Microsoft has completed a testing process consisting of three so-called beta releases of the Windows 2000 software code. Now the company has delivered an initial "release candidate" to testers and members of the company's preview program.
News of the release candidate comes nine weeks after the company delivered beta three of Windows 2000, previously known as Windows NT.
After numerous release date revisions, Microsoft appears to be on track to deliver the Windows 2000 upgrade by the end of the year, barring last-minute glitches, according to industry observers. But the company's efforts to stay on a revised timetable have previously been met with skepticism from analysts.
"We currently estimate that a [final release] will be around the end of this year," said Craig Beilinson, a Windows 2000 product manager at Microsoft.
Software code is referred to as a release candidate when a company perceives it to be ready for sale. Microsoft will likely perform relatively minor tweaks to the operating system from this point forward, looking for its customers to essentially sign off on the product.
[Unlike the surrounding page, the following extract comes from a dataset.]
With PBEsol on r²SCAN geometries, we obtain for substitutional C solute on the Ga site at a coherent (111) twin boundary in GaSb [F-43m] (a rotation twin, charge +1) (remark: not checked against measurements) a dopant segregation energy at the site closest to the fault plane, taken from the side of the polar fault with the lower dopant energy, negative values meaning segregation is favored of -0.002 eV and a minimum segregation energy over sites near the planar fault, for the side of the polar fault on which the defect has the lower energy, negative if bound to the fault of -0.029 eV. With scalar-relativistic r²SCAN, we obtain for a pair of neutral Al and In atoms in vacuum (lowest electronic state found, relative to the separate atoms) (remark: not checked against measurements) an interaction energy at a separation of 1.1 Å of 68.22 eV, an interaction energy at a separation of 1.2 Å of 44.74 eV, an interaction energy at a separation of 1.3 Å of 29.94 eV, an interaction energy at a separation of 1.4 Å of 20.26 eV, an interaction energy at a separation of 1.5 Å of 13.69 eV and an interaction energy at a separation of 1.6 Å of 9.102 eV. Calculations on Si–Ge bond cleavage in Si(GeH3)F2-GeH3 (a cluster model of SiGe) by HF2⁻ in aqueous solution (3 further explicit waters, etchant at 1 mol/L, associative path) with PBE0-D3(BJ)/SMD//B3LYP-D4 (remark: this method missed its lab check; the change with temperature is unreliable; B3LYP-D4 and ωB97M-V disagree, so the saddle may be misplaced; ωB97M-V's barriers for Ge and SiGe are far above those from measured etch rates) yield a base-10 logarithm of the per-bond Eyring rate in s⁻¹ at 80 °C and an etchant concentration of 1 mol L⁻¹ of 4.4. With ωB97M-V/SMD//B3LYP-D4, we obtain for the wet-etch step in which aqueous H2O2 breaks the Ga-O bond of the Ga2O3 cluster model Ga(OH)2(H2O)-OGa(OH)2(H2O) while keeping its own O-O bond (3 further explicit waters, etchant at 1 mol/L, a path on which the metal first binds the new group) (remark: this method missed its lab check; the change with temperature is unreliable; the metal has fewer neighbors than in many solids, so may react far more easily than its film; the metal may hold too few waters; ωB97M-V's barriers on metals are below measured ones; forms with a further bridge, which can be much lower, were left out) a Gibbs free energy barrier at 80 °C (largest rise from the reactants or any preceding minimum) of 47.3 kJ/mol and a base-10 logarithm of the per-bond Eyring rate in s⁻¹ at 80 °C and an etchant concentration of 1 mol L⁻¹ of 5.9. Calculations on arsenic-doped Si3Ge (P-4m2) containing 7.5×10²⁰ cm⁻³ of substitutional As_Si (2.08% of that sublattice) (ordered alloy, periodic array of neutral dopants, site beside 2 Si and 2 Ge, at the undoped r2SCAN lattice, site symmetry mm2, no spin-orbit coupling) with DFT (r2SCAN) (remark: the same calculation in HSE06 missed its lab check; another form is close in energy, and other methods may prefer it; the sampled k-points may miss some valleys) yield a conductivity effective mass of the undoped host with an equal electron concentration in jellium of 0.444 mₑ and an unscreened ħω_p (undoped host, same electron count, jellium background) of 1.53 eV. Calculations on SiH4 adsorbed on clean (111) surface of copper (0.88 nm² cell, gas at 10 Pa) with transition-state theory on r²SCAN+rVV10 yield a log10 of the equilibrium site occupancy (fraction of sites) by the intact molecule at 250 °C, neglecting reactions of -5.4. Calculations on the gas-phase reaction [AlF3]2 → 2 AlF3 with ωB97M(2)//PBE0-D3(BJ) yield a dissociation enthalpy at 298 K of 199.1 kJ/mol. Calculations on the gas-phase dissociative electron attachment e⁻ + Mo(iPrCp)2 → Mo(iPrCp) + iPrCp⁻ with B2GP-PLYP-D3(BJ)//ωB97X-D3(BJ) (remark: not checked against measurements) yield an E_th (thermochemical, 0 K) of 4.08 eV. Calculations on the reaction O-H* + WF6 → O-WF5* + HF (first ligand exchange) on hydroxylated (0001) surface of α-Al2O3 with a bridging OH density of 15.3 nm⁻² (1.37 nm² cell) with transition-state theory on rev-vdW-DF2//r²SCAN+rVV10 (remark: r2SCAN+rVV10 missed its lab check on barriers; the products lie above the transition state) yield a log10 of the rate constant in s⁻¹ from an intermediate at 100 °C of 8.0, a log10 of the rate constant in s⁻¹ from an intermediate at 200 °C of 9.2, a log10 of the rate constant in s⁻¹ from an intermediate at 300 °C of 10.0 and a log10 of the rate constant in s⁻¹ from an intermediate at 400 °C of 10.6. Calculations on an isolated slab with 8 metal-atom layers built from bulk P42/nmc Hf0.5Zr0.5O2 in the (101) orientation (indexed on a 3.6 × 3.6 × 5.2 Å cell, Hf and Zr in alternate planes, in-plane lattice relaxed, with areas as cut, bare) with r²SCAN+rVV10 (remark: this method missed its lab check) yield a deviation of the cation interplanar spacing d_1,2 from its bulk value (planes indexed from the higher-vacuum-level surface) of 1.0 %, a deviation of the cation interplanar spacing d_2,3 from its bulk value (planes indexed from the higher-vacuum-level surface) of 3.2 %, a deviation of the cation interplanar spacing d_3,4 from its bulk value (planes indexed from the higher-vacuum-level surface) of 3.9 %, a deviation of the cation interplanar spacing d_4,5 from its bulk value (planes indexed from the higher-vacuum-level surface) of 4.1 %, a deviation of the cation interplanar spacing d_5,6 from its bulk value (planes indexed from the higher-vacuum-level surface) of 3.9 % and a deviation of the cation interplanar spacing d_6,7 from its bulk value (planes indexed from the higher-vacuum-level surface) of 3.3 %. Calculations on the reaction PH3(g) → PH2* + H* (dissociative adsorption) at the two atoms of one dimer (bare Ge and bare Ge) on 2×1-reconstructed Si(001), otherwise H-terminated (2.36 nm² cell) with RPBE//r²SCAN+rVV10 (remark: r2SCAN+rVV10 missed its lab check on barriers) yield an E_a (relative to the adsorbed state) of 0.79 eV, a TS energy vs. separated reactants of 0.36 eV and an activation energy for the back reaction of 1.50 eV. With HSE06 (relaxed in HSE06), we obtain for V_O in a-In2O3 (180-atom sample no. 3) (remark: a learned potential made the glass; not checked against measurements) an effective long-range hopping barrier with the deepest site as energy zero, charge +2 of 1.14 eV. Calculations on one impact of a neutral 8 eV He atom on pristine tungsten (100) surface (incident along the normal, on a line that passes 1.81 Å from W at the top and 1.89 Å from W at the top, slab at 0 K, at the moment of the greatest force on the projectile) with DFT (r2SCAN) (remark: not checked against measurements; one trajectory, not a mean) yield a potential energy relative to the slab at rest and the projectile at infinity of 7.42 eV. Calculations on Mg and Hf co-doped wurtzite GaN (8.33% and 8.33% of cation sites, respectively) ((0001) film at 0% biaxial strain, one quasi-random Ga40Mg4Hf4N48 cell) with r²SCAN+rVV10 yield an ECN(N) of 3.9 and an average bond length of N of 1.964 angstrom. Calculations on amorphous Ta4N5 (without spin) with DFT (r2SCAN) (remark: not checked against measurements; a learned potential made the glass; rough, from one cell) yield a bulk modulus of 240 GPa. With HSE06 on r²SCAN geometries, we obtain for an O atom (bonded to 2 In and 1 Ga; 3.39 Å from the defect) at an O vacancy (charge 0; the missing O was bonded to 1 In and 2 Ga; nearest metals Ga at 1.5 Å, In at 1.7 Å, Ga at 2.9 Å, In at 3.0 Å and Zn at 3.2 Å) in amorphous phase of In-Ga-Zn-O with 4:2:3 cation stoichiometry (remark: such values missed their lab check; a learned potential made the glass) an electric quadrupole coupling constant C_Q of the O-17 nucleus of 4.63 MHz.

The last test version was the first Windows 2000 beta that was essentially "feature complete."
Microsoft expects to have at least two release candidates--spaced about every five to nine weeks--before the Windows 2000 code is released to manufacturing, according to Beilinson. "It's really going to depend on feedback from customers," he said.
The executive said about 100,000 testers will be part of the release candidate process.
Windows 2000 comprises a workstation version called Professional as well as various server-side versions targeted at different corporate computing tasks.
On the server side, Windows 2000 Server Standard Edition and Windows 2000 Advanced Server versions will come out simultaneously, while a third version--Windows 2000 Datacenter Server--will be released 90 to 120 days after the other versions ship, according to the company.
The upgrade is intended to help Microsoft play a greater role in high-end computing, a lucrative market now dominated by the likes of Sun Microsystems, IBM, Hewlett-Packard, and the former Digital Equipment arm of Compaq Computer, among others.
With the release of Windows 2000, Microsoft executives also hope to blunt the progress made by alternatives such as Linux.
Among the features in Windows 2000 is new directory technology called Active Directory, and a feature called IntelliMirror that will essentially allow a user to store an "image" of his desktop on a back-end Windows 2000 server system.
Analysts said the company has had ample time to make sure Windows 2000 is ready--a result of several delays in the development process. "They were able to work out the kinks beforehand," said Dwight Davis, software analyst with industry consultants Summit Strategies.
Now the company will need to focus on getting third-party software developers to finalize their own products for the Windows 2000 release. "The big issue for most people has been getting applications to run on it," Davis said.
There has been some confusion among third-party developers as to requirements for Windows 2000 certification, according to Davis. Microsoft will likely turn to those issues now that the release candidate is in the hands of testers, he said.
Microsoft's Beilinson said the recent release of an application compatibility "framework" for Windows 2000 should alleviate third-party concerns.